Surely people can make arguments for both sides and there are pros and cons for both electronic and “real” books. A benefit of the eBooks, for instance, is that they are arguably more easily readable since there is a zoom feature installed. I for one find this unnecessary but I do not doubt that this can be helpful. They are also beneficial for lighting and when one prefers to have multiple books on them at once. Though paper books are favorable because they are easily portable, available, cheap, and they don’t cause significant eye strain that result from staring at a computer screen for too long. Plus, unlike eBooks, they don’t have to charge and one does not have to continually look for a source to plug their device into. With the eReaders there is always the cost of batteries that come with it as well. Ever spill something on your laptop? Or perhaps drop your phone in a pool? Once your eBook device has been soiled by coffee, tea or any other liquid, you forever lose your content. This problem is not a worry with paper books, and if one does happen to spill something on the pages they can always be left out to dry. A triumph here is the dependability of the product. Another is that if one does prefer eBooks they have to purchase an eReader; otherwise they will be forced to lug around a laptop if they choose to carry their books with them. There are no strings attached with a paper book—it’s printed and sent, nothing more. With classic paper books there is no worry and no lugging, just the book in hand and a tranquil read in a solitary environment of one’s choice. For all the eBook fanatics out there who say that these issues are of no concern to them, just remember my points when I’m enjoying a leisurely read as your device freezes from a software bug.
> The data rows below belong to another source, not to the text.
Calculated properties

Compound & Space group & Functional & Remark & Result \\
\hline
Mn2Ge & P-62m, hexagonal & r²SCAN & - & energy of formation -0.18 eV per atom \\
Cs2PrSbSe & C2/m & GGA-PBE & 4f moments left out & net moment 0.00 μB per atom \\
Simulation summary

Formula & Case & Theory & Remark & log10 of the site-normalized net reaction rate in s⁻¹ at 150 °C, with competing channels neglected & log10 of the site-normalized net reaction rate in s⁻¹ at 250 °C, with competing channels neglected & log10 of the site-normalized net reaction rate in s⁻¹ at 350 °C, with competing channels neglected \\
\hline
bare Cu(111) surface & reaction Hf(MeCp)2Me(OMe) → Hf(MeCp)2(OMe)* + Me* (Hf(MeCp)2Me(OMe) = methoxo(methyl)bis(methylcyclopentadienyl)hafnium) at a full inhibitor layer of aniline (bound by aniline → C6H6N* + ½ H2; 5.4 per nm²), less one molecule per cell,, lateral cell area 1.48 nm², under 10 Pa of gas & transition-state theory on r²SCAN+rVV10 & not checked against measurements; a lower path may exist; a surface atom is drawn up, over an unknown barrier; from a constrained structure, not a true saddle; the product can fall back, so it assumes a further step that takes 1 s; with estimated vibrations & -32.2 & -29.0 & -26.8 \\
model native oxide of W: a-WO$_{3}$, 4.1 OH nm⁻² & reaction O-H* + Ru(tmm)(CO)3 → O-Ru(CO)3(tmm·H)* (Ru(tmm)(CO)3 = tricarbonyl(trimethylenemethane)ruthenium) at a full inhibitor layer of butylphosphonic acid (bound by BuPO3H2 + OH* → PC4H10O3* + H2O; 1.4 per nm²), lateral cell area 1.46 nm², under 10 Pa of gas & transition-state theory on HSE06-D3(BJ)//r²SCAN+rVV10 & not checked against measurements; one patch of a glass that a learned potential made; the product can fall back, so it assumes a further step that takes 1 s; with estimated vibrations & -2.7 & -4.9 & -6.3 \\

Apple, Google, Microsoft and Amazon may have a stranglehold on the digital world but I refuse to let them take my paper pages away. Penguin and Random House may be merging in order to keep the fight going between the classic giants and the new online strategists, but, even though eBooks have become a popular and perceived better product, let us not forget the plethora of positive qualities tied to paper books and the reasons publication companies should continue to pursue the printing of such. Publishing companies may feel the need to compete with these corporate giants in order “to deal with the challenges arising from the growth of electronic books and the power of Internet retailers,” as said by The New York Times, but there will always be people like me who will forever live with a novel in hand.